Enhancing Semi-supervised Learning with Zero-shot Pseudolabels
Jichan Chung, Irene Y. Chen
TL;DR
ZeroMatch tackles the high cost of data labeling by unifying foundation-model-derived pseudo-labels with semi-supervised learning through a two-stage approach. It first distills knowledge from a foundation model into a compact student using $L_{KD}$, then trains with SSL while employing an auxiliary KD objective $L_{KD_2}$ to prevent forgetting, yielding $L_{KD-SSL} = L_s + L_u + \alpha_t \lambda_p L_{KD_2}$. The method demonstrates strong, robust gains across six vision and language benchmarks and remains effective across varying foundation-model qualities, enabling on-device or low-resource training by avoiding full FM fine-tuning.

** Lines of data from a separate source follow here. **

DFT results

* In2O3–ZnO–Ga2O3–Al2O3 glass (21.9 mol% In2O3, 43.8 mol% ZnO, 20.3 mol% Ga2O3, 14.1 mol% Al2O3): r2SCAN+rVV10 (remark: a learned potential made the glass) average Born effective charge of Al 2.78 e, average Born effective charge of Ga 2.88 e, average Born effective charge of In 3.19 e, average Born effective charge of O -2.01 e, average Born effective charge of Zn 2.12 e
* amorphous Zr2Al2O7: DFT-r2SCAN (remark: a learned potential made the glass) static dielectric constant 15.85, optical dielectric constant 3.96
* amorphous AsSe (atomic ratio As:Se = 11:89): r2SCAN with HSE06's shift (remark: a learned potential made the glass; this method failed a lab check: Tauc gap, between like materials) theoretical optical band gap (Tauc) 1.428 eV
* amorphous SnGeTe (atomic ratio Sn:Ge:Te = 8:28:64): r2SCAN with HSE06's shift (remark: a learned potential made the glass) n(1550 nm) 4.705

| formula | space group | system | functional | surface formation energy [J m-2] |
|---|---|---|---|---|
| LiPd3H4 | I4/mmm | (101) surface | r2SCAN | 0.84 |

## CoCp2 adsorbed on bare α-Al2O3(0001), molecularly adsorbed at 0.73 per nm²
r2SCAN+rVV10 results
remark: partly dissociated, with a bond stretched by over 18%; a dense layer's value rather than a lone molecule's
shortest bond from adsorbate Co to surface O: 2.01 Å
shortest bond from adsorbate C to surface Al: 2.07 Å
largest change in Co-C bond length on adsorption: 2.077 Å
largest change in C-C bond length on adsorption: 0.050 Å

First-principles data

With PBEsol, we obtain for the (1 1 1) HgPt3 surface (space group Pm-3m, no. 221) (9.2 Å slab) a computed energy band gap of 0.00 eV.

Ge3C in P-6m2, No. 187 was studied in PET-MAD-S 1.6 (machine-learned potential) (remark: without LO-TO splitting), where its maximum zone-center phonon frequency (no LO-TO splitting) equals 800 cm⁻¹.
Within HSE12, Ca2HgNSb in P4/mmm, No. 123 (remark: without LO-TO splitting) is found to have a maximum zone-center phonon frequency (no LO-TO splitting) of 459 cm⁻¹.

{"compound": "Fe2CoPt9", "space_group": "P4/mmm, tetragonal", "system": "neutral Co vacancy, 48-atom cell, μi = μi(pure element)", "method": "r²SCAN", "remark": "not the ground state", "formation energy [eV]": 0.95}
{"compound": "NbW2Mo3", "space_group": "Cmmm, orthorhombic", "system": "(010) surface plane, t_film = 9.5 Å", "method": "HSE12s+SOC", "calculated band gap [eV]": 0.00}
{"compound": "Sc2S3", "space_group": "P-3m1", "system": "sheet, 3 layers", "method": "rev-vdW-DF2", "electron affinity [eV]": 5.38}
{"compound": "Pt3In", "space_group": "C2/m", "system": "neutral Pt vacancy (site 1 of 3), 32-atom cell, In-rich", "method": "HSE", "remark": "doubtful: it includes the strain energy of another functional's geometry", "formation energy [eV]": 0.37}
{"compound": "wolframite-type MgWO4", "space_group": "P2/c, monoclinic", "system": "vanadium-for-Mg substitution, 1-in-4 replacement", "method": "GGA-PBEsol", "substitution energy [eV]": 2.13}
{"compound": "Ti2RhN", "space_group": "R-3m, rhombohedral", "system": "C-for-N substitution, 1-in-7 replacement", "method": "r²SCAN", "substitution energy [eV]": 1.70}
{"compound": "MnP-type IrSi", "space_group": "Pnma", "system": "(010) surface, 9.7 Å film", "method": "r2SCAN+SOC", "remark": "doubtful: it includes the strain energy of another functional's geometry", "surface energy [J/m2]": 2.03}
{"compound": "ordered Sn0.5Ge0.5N", "space_group": "Ima2, orthorhombic", "system": "Al-for-Sn substitution, 1-in-8 replacement", "method": "MS0", "net spin moment of the cell [μB]": 0.984, "largest spin moment on one atom [μB]": 0.176}
{"compound": "TaWN2", "space_group": "Cmc2_1, orthorhombic", "system": "(110) surface plane, t_film = 8.1 Å", "method": "GGA-PBEsol", "surface energy [J/m2]": 2.54}
{"compound": "B2 CoGa", "space_group": "Pm-3m, cubic", "method": "mBEEF", "density of states within about 0.4 eV of the Fermi level [states/eV per atom]": 0.578}
{"compound": "CoNiSi4", "space_group": "Pmmn, orthorhombic", "system": "neutral C interstitial, 24-atom cell, μi = μi(pure element)", "method": "PET-MAD-S 1.6 (machine-learned potential)", "formation energy [eV]": 4.23}
{"compound": "Hf2TaS4Se2", "space_group": "P3m1", "system": "neutral Se-on-Ta antisite, 36-atom cell, from the pure elements", "method": "r2SCAN+rVV10", "formation energy [eV]": 3.54}
{"compound": "spinel CdIn2O4", "space_group": "Fd-3m, cubic", "system": "Co-for-In substitution, 1-in-8 replacement", "method": "N12-SX", "calculated widest gap near the Fermi level [eV]": 2.722, "calculated gap between filled and empty levels [eV]": 2.722}
{"compound": "YAgSe2", "space_group": "P-3m1, trigonal", "system": "(11-20) surface plane, t_film = 12.1 Å", "method": "r²SCAN", "calculated band gap [eV]": 1.81}
{"compound": "In3GaN2As2", "space_group": "Cm", "system": "(010) surface, 9.6 Å film", "method": "GGA-PBEsol", "ionization potential [eV]": 4.94}
{"compound": "ErCu2In", "space_group": "Fm-3m", "method": "GGA-PBEsol", "density of states within about 0.4 eV of the Fermi level [states/eV per atom]": 1.533, "spin polarisation near the Fermi level [%]": -72.63, "largest spin moment on one atom [μB]": 2.610}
First-principles data

Calculations on a neutral La-on-Ba antisite defect in Ba2 La1 O6 Ta1 (space group Pm) (30-atom simulation cell) with r2SCAN meta-GGA yield a mean outward relaxation of the nearest neighbours around the defect of -0.155 Å and a largest displacement of a host atom of 0.730 Å.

DFT results

Pd_3/TiN(100) (clean surface), lowest-energy structure found, unreacted with the surface by GGA-PBEsol (remark: the same calculation in r2SCAN+rVV10 missed its lab check) -> binding energy per atom against isolated adatoms (positive if bound) 0.51 eV, energy to detach one atom as an isolated adatom 0.81 eV, energy per atom relative to the bulk metal 1.12 eV, binding energy per atom against free atoms (positive if bound) 3.33 eV
a 4-atom Cu cluster on Ru(0001), lowest form found, unreacted with the surface by GGA-PBEsol (remark: the same calculation in r2SCAN+rVV10 missed its lab check) -> binding energy per atom against isolated adatoms (positive if bound) 0.25 eV, energy to detach one atom as an isolated adatom 0.36 eV, energy per atom relative to the bulk metal 0.21 eV, binding energy per atom against free atoms (positive if bound) 3.87 eV, energy to split into adsorbed clusters of 2 and 2 atoms 0.58 eV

This work effectively shows that combining KD and SSL can exploit zero-shot supervision from foundation models to deliver practical, resource-efficient learning without sacrificing performance.
Abstract
The high cost of data labeling presents a major barrier to deploying machine learning systems at scale. Semi-supervised learning (SSL) mitigates this challenge by utilizing unlabeled data alongside limited labeled examples, while the emergence of foundation models (FMs) offers powerful zero-shot capabilities that can further reduce labeling cost. However, directly fine-tuning large FMs is often impractical in resource-constrained settings, and naïvely using their pseudo-labels for unlabeled data can degrade performance due to its unreliablity or domain mismatch with target task. In this work, we introduce ZeroMatch, a novel SSL framework that integrates knowledge distillation with consistency-based learning to jointly leverage labeled data, unlabeled data, and pseudo-labels from FMs. ZeroMatch enables training compact student models using only FM inference, making it suitable for low-resource environments such as personal devices with limited compute. Experiments on six vision and language classification benchmarks show that ZeroMatch consistently outperforms standard SSL and zero-shot augmented methods, demonstrating its effectiveness and robustness across a range of foundation model qualities.